* Task instructions *
Give again, exactly as written, each line of the material below starting at the line that contains "effective mass mn* for electrons 10°" and ending at the line that contains "me*[001]: 1.9 m_0". Both ends count, and no other line does.

* Provided records *
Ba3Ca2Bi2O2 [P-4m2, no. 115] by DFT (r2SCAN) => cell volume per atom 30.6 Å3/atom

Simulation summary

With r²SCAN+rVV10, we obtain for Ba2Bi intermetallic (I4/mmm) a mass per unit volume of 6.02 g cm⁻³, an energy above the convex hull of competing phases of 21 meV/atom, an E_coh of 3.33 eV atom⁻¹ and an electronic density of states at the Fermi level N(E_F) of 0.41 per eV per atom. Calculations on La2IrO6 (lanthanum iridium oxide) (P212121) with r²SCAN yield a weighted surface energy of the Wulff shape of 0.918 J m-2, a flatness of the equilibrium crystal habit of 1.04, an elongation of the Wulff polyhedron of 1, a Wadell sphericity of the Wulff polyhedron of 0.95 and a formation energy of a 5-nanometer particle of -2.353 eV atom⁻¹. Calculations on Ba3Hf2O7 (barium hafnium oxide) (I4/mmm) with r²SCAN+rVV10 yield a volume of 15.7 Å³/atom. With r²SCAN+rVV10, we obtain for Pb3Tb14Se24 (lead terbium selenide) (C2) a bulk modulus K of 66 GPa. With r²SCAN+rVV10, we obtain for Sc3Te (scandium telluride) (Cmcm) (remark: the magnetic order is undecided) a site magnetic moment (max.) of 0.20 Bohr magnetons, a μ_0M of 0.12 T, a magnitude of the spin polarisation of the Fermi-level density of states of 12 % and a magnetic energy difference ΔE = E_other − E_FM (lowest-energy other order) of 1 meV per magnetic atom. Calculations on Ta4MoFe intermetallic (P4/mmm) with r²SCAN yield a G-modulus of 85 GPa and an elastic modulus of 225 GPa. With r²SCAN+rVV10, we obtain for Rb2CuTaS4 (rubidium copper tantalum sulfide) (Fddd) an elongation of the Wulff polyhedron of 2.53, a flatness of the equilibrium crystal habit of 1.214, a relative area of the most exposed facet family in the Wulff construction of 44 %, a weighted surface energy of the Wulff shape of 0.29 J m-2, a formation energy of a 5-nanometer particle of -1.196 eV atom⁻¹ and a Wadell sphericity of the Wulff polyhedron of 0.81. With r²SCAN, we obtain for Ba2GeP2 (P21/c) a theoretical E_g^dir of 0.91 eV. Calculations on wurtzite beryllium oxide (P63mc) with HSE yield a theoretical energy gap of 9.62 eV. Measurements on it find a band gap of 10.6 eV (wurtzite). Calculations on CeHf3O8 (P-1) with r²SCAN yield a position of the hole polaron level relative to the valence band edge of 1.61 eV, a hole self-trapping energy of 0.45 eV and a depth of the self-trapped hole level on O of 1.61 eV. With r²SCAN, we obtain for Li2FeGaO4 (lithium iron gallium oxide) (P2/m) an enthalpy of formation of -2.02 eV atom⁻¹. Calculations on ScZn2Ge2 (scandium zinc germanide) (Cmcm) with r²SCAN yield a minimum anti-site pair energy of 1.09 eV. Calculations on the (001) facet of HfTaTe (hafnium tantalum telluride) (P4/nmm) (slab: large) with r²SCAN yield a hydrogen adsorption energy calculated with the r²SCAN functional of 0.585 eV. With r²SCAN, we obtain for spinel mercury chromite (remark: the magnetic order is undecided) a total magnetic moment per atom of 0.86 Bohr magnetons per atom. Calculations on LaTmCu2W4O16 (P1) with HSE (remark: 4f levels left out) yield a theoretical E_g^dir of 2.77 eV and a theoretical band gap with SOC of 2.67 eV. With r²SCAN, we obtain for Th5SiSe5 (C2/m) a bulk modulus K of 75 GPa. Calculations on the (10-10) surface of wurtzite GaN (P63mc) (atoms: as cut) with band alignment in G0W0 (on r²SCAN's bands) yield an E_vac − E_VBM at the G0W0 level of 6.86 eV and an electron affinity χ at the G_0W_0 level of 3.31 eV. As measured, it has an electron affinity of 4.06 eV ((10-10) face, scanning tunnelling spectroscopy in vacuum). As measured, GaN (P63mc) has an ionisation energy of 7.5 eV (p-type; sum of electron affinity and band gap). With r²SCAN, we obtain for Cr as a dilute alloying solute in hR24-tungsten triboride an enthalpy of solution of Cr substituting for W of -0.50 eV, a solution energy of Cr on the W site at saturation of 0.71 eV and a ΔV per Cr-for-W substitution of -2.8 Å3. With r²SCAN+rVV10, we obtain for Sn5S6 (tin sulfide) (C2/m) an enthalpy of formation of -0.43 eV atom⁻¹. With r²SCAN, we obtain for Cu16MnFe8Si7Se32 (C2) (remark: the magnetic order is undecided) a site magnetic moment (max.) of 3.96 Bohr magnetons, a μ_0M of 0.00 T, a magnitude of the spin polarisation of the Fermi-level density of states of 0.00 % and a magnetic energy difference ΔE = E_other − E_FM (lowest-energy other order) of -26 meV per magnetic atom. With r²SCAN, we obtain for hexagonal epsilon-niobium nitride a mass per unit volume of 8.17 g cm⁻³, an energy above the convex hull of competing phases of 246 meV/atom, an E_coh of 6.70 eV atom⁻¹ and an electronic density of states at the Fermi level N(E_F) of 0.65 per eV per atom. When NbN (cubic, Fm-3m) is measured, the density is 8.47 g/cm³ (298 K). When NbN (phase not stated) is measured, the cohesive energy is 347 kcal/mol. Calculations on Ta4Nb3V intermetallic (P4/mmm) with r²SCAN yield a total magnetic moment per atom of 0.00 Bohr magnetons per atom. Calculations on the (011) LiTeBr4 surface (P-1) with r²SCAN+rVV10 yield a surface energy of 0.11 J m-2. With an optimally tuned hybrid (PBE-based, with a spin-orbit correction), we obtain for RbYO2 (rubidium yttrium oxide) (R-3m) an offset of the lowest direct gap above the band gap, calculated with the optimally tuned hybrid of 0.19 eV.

---

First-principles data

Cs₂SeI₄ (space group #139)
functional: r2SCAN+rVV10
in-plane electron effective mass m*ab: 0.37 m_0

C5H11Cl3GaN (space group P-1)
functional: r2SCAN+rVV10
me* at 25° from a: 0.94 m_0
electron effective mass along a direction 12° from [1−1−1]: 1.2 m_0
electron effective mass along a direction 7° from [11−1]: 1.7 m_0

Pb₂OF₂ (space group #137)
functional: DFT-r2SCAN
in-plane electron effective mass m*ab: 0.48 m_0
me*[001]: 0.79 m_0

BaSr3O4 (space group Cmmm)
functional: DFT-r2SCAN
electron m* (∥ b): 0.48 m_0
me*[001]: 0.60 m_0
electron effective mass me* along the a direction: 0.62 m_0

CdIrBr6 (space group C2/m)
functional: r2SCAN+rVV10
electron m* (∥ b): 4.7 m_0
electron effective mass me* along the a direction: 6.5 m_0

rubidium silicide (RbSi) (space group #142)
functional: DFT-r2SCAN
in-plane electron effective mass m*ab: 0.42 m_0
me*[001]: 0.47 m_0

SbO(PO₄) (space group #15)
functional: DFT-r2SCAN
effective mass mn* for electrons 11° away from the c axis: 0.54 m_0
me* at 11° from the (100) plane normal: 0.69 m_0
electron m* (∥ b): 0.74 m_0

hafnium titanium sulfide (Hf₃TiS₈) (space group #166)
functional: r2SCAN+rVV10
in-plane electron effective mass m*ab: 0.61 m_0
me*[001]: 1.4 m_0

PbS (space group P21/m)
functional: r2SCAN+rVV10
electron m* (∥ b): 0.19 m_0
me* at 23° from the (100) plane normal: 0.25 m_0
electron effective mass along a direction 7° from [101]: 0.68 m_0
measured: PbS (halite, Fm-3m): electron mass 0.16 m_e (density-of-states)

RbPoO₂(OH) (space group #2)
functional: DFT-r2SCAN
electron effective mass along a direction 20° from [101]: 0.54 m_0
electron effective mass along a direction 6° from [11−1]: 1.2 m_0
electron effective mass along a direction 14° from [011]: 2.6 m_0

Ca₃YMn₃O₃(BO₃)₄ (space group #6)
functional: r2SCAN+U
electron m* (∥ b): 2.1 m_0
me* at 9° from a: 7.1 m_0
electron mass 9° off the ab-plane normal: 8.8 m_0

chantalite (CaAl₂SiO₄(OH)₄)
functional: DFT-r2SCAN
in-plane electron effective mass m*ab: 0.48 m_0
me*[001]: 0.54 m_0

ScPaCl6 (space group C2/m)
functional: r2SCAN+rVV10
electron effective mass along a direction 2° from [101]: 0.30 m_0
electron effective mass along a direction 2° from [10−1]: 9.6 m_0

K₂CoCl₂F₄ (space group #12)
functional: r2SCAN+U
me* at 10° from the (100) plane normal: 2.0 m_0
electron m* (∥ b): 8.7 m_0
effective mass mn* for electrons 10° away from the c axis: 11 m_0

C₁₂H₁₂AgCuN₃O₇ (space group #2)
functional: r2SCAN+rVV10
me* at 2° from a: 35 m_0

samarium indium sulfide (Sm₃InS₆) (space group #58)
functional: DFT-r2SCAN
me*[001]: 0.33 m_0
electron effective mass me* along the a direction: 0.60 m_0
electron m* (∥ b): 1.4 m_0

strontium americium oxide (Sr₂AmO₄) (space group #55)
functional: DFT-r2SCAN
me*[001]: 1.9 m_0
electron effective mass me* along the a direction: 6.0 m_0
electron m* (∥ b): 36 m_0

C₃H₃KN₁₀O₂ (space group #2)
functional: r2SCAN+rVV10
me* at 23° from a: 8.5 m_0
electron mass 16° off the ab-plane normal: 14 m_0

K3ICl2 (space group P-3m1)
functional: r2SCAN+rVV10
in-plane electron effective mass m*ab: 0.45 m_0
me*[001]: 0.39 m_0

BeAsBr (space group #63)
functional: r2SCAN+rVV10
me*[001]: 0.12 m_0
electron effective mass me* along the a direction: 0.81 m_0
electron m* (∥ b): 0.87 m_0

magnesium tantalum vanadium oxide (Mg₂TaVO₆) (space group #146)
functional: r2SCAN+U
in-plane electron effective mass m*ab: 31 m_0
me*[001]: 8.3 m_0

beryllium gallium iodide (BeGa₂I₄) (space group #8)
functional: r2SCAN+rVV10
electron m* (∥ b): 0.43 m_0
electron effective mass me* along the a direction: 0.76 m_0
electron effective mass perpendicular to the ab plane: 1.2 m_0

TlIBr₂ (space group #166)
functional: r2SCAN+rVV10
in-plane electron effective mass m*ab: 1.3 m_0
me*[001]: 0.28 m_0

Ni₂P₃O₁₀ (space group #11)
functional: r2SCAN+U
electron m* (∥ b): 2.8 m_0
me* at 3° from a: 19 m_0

* Completed task *
effective mass mn* for electrons 10° away from the c axis: 11 m_0

C₁₂H₁₂AgCuN₃O₇ (space group #2)
functional: r2SCAN+rVV10
me* at 2° from a: 35 m_0

samarium indium sulfide (Sm₃InS₆) (space group #58)
functional: DFT-r2SCAN
me*[001]: 0.33 m_0
electron effective mass me* along the a direction: 0.60 m_0
electron m* (∥ b): 1.4 m_0

strontium americium oxide (Sr₂AmO₄) (space group #55)
functional: DFT-r2SCAN
me*[001]: 1.9 m_0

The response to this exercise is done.